"'Math hasn't changed since Isaac Newton,' declares Scott McNealy. So why, he asks, is California paying some $400 million annually to 'update' grade-school textbooks?"
That's some of the motivation from Scott McNealy that Forbes
has reported on recently. It turns out that there is a lot of money being made from textbooks that just might not be really adding any value to what a global community effort can do. In fact, the community effort might turn out to be better and more timely, and Scott McNealy is just the sort of individual that might be able to make it a success.

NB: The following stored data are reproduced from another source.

Relaxed structures: Mg4CuGa

Hydrostatic pressure was applied to Mg4CuGa. The atoms and the lattice relaxed at each pressure.

Mg4CuGa (I422), relaxed in LDA (VASP):
{"group": "I422", "cell": {"a": 6.507, "c": 5.118}, "sites": [["Cu", "2a", 0, 0, 0], ["Ga", "2b", 0, 0, 0.5], ["Mg", "8j", 0.1632, 0.3368, 0.75]]}

Mg4CuGa (I422), relaxed in mBEEF (VASP):
{"group": "I422", "cell": {"a": 6.575, "c": 5.189}, "sites": [["Cu", "2a", 0, 0, 0], ["Ga", "2b", 0, 0, 0.5], ["Mg", "8j", 0.1628, 0.3372, 0.75]]}

Mg4CuGa (I422), relaxed in WC (SIESTA):
{"group": "I422", "cell": {"a": 6.596, "c": 5.203}, "sites": [["Cu", "2a", 0, 0, 0], ["Ga", "2b", 0, 0, 0.5], ["Mg", "8j", 0.1624, 0.3376, 0.75]]}

Mg4CuGa (I422), at 2 GPa, relaxed in r2SCAN (VASP):
{"group": "I422", "cell": {"a": 6.509, "c": 5.153}, "sites": [["Cu", "2a", 0, 0, 0], ["Ga", "2b", 0, 0, 0.5], ["Mg", "8j", 0.163, 0.337, 0.75]]}

Mg4CuGa (I422), at 2 GPa, relaxed in PBEsol (GPAW):
{"group": "I422", "cell": {"a": 6.533, "c": 5.122}, "sites": [["Cu", "2a", 0, 0, 0], ["Ga", "2b", 0, 0, 0.5], ["Mg", "8j", 0.1616, 0.3384, 0.75]]}

Mg4CuGa (I422), at 2 GPa, relaxed in WC (SIESTA):
{"group": "I422", "cell": {"a": 6.523, "c": 5.144}, "sites": [["Cu", "2a", 0, 0, 0], ["Ga", "2b", 0, 0, 0.5], ["Mg", "8j", 0.1617, 0.3383, 0.75]]}

Mg4CuGa (I422), at 4 GPa, relaxed in r2SCAN (VASP):
{"group": "I422", "cell": {"a": 6.446, "c": 5.104}, "sites": [["Cu", "2a", 0, 0, 0], ["Ga", "2b", 0, 0, 0.5], ["Mg", "8j", 0.1624, 0.3376, 0.75]]}

Mg4CuGa (I422), at 4 GPa, relaxed in PBEsol (GPAW):
{"group": "I422", "cell": {"a": 6.467, "c": 5.072}, "sites": [["Cu", "2a", 0, 0, 0], ["Ga", "2b", 0, 0, 0.5], ["Mg", "8j", 0.161, 0.339, 0.75]]}

Mg4CuGa (I422), at 4 GPa, relaxed in WC (SIESTA):
{"group": "I422", "cell": {"a": 6.461, "c": 5.096}, "sites": [["Cu", "2a", 0, 0, 0], ["Ga", "2b", 0, 0, 0.5], ["Mg", "8j", 0.1613, 0.3387, 0.75]]}

Mg4CuGa (I422), at 6 GPa, relaxed in r2SCAN (VASP):
{"group": "I422", "cell": {"a": 6.39, "c": 5.061}, "sites": [["Cu", "2a", 0, 0, 0], ["Ga", "2b", 0, 0, 0.5], ["Mg", "8j", 0.1619, 0.3381, 0.75]]}

Mg4CuGa (I422), at 6 GPa, relaxed in PBEsol (GPAW):
{"group": "I422", "cell": {"a": 6.409, "c": 5.029}, "sites": [["Cu", "2a", 0, 0, 0], ["Ga", "2b", 0, 0, 0.5], ["Mg", "8j", 0.1606, 0.3394, 0.75]]}

Mg4CuGa (I422), at 6 GPa, relaxed in WC (SIESTA):
{"group": "I422", "cell": {"a": 6.404, "c": 5.055}, "sites": [["Cu", "2a", 0, 0, 0], ["Ga", "2b", 0, 0, 0.5], ["Mg", "8j", 0.1609, 0.3391, 0.75]]}

Mg4CuGa (I422), at 8 GPa, relaxed in r2SCAN (VASP):
{"group": "I422", "cell": {"a": 6.339, "c": 5.022}, "sites": [["Cu", "2a", 0, 0, 0], ["Ga", "2b", 0, 0, 0.5], ["Mg", "8j", 0.1615, 0.3385, 0.75]]}

Mg4CuGa (I422), at 8 GPa, relaxed in PBEsol (GPAW):
{"group": "I422", "cell": {"a": 6.356, "c": 4.992}, "sites": [["Cu", "2a", 0, 0, 0], ["Ga", "2b", 0, 0, 0.5], ["Mg", "8j", 0.1601, 0.3399, 0.75]]}

Mg4CuGa (I422), at 8 GPa, relaxed in LDA (VASP):
{"group": "I422", "cell": {"a": 6.275, "c": 4.945}, "sites": [["Cu", "2a", 0, 0, 0], ["Ga", "2b", 0, 0, 0.5], ["Mg", "8j", 0.161, 0.339, 0.75]]}

Mg4CuGa (I422), at 8 GPa, relaxed in mBEEF (VASP):
{"group": "I422", "cell": {"a": 6.448, "c": 4.837}, "sites": [["Cu", "2a", 0, 0, 0], ["Ga", "2b", 0, 0, 0.5], ["Mg", "8j", 0.1558, 0.3442, 0.75]]}

Mg4CuGa (I422), at 8 GPa, relaxed in WC (SIESTA):
{"group": "I422", "cell": {"a": 6.356, "c": 5.013}, "sites": [["Cu", "2a", 0, 0, 0], ["Ga", "2b", 0, 0, 0.5], ["Mg", "8j", 0.1604, 0.3396, 0.75]]}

But it turns out that the future of textbooks is also somewhat in the hands of world governments. According to the Booksellers Association Blog
, "the Chinese government plans to issue 165 million students with ebook readers and in doing so obviate the need to buy textbooks." Furthermore, "Libya could now become the first country to provide every school-age child with a laptop computer and internet connection." This is through the OLPC (One Laptop Per Child) intiative, which "has also reached tentative purchase agreements with Argentina, Brazil, Nigeria and Thailand."
As we develop and learn how to do open source textbooks, and as e-book and laptop technology advanced, it is hard to argue that paper books will dominate in the future of the classroom. Paper may not be completely eliminated, but it certainly looks like it will have to share the spotlight with e-books.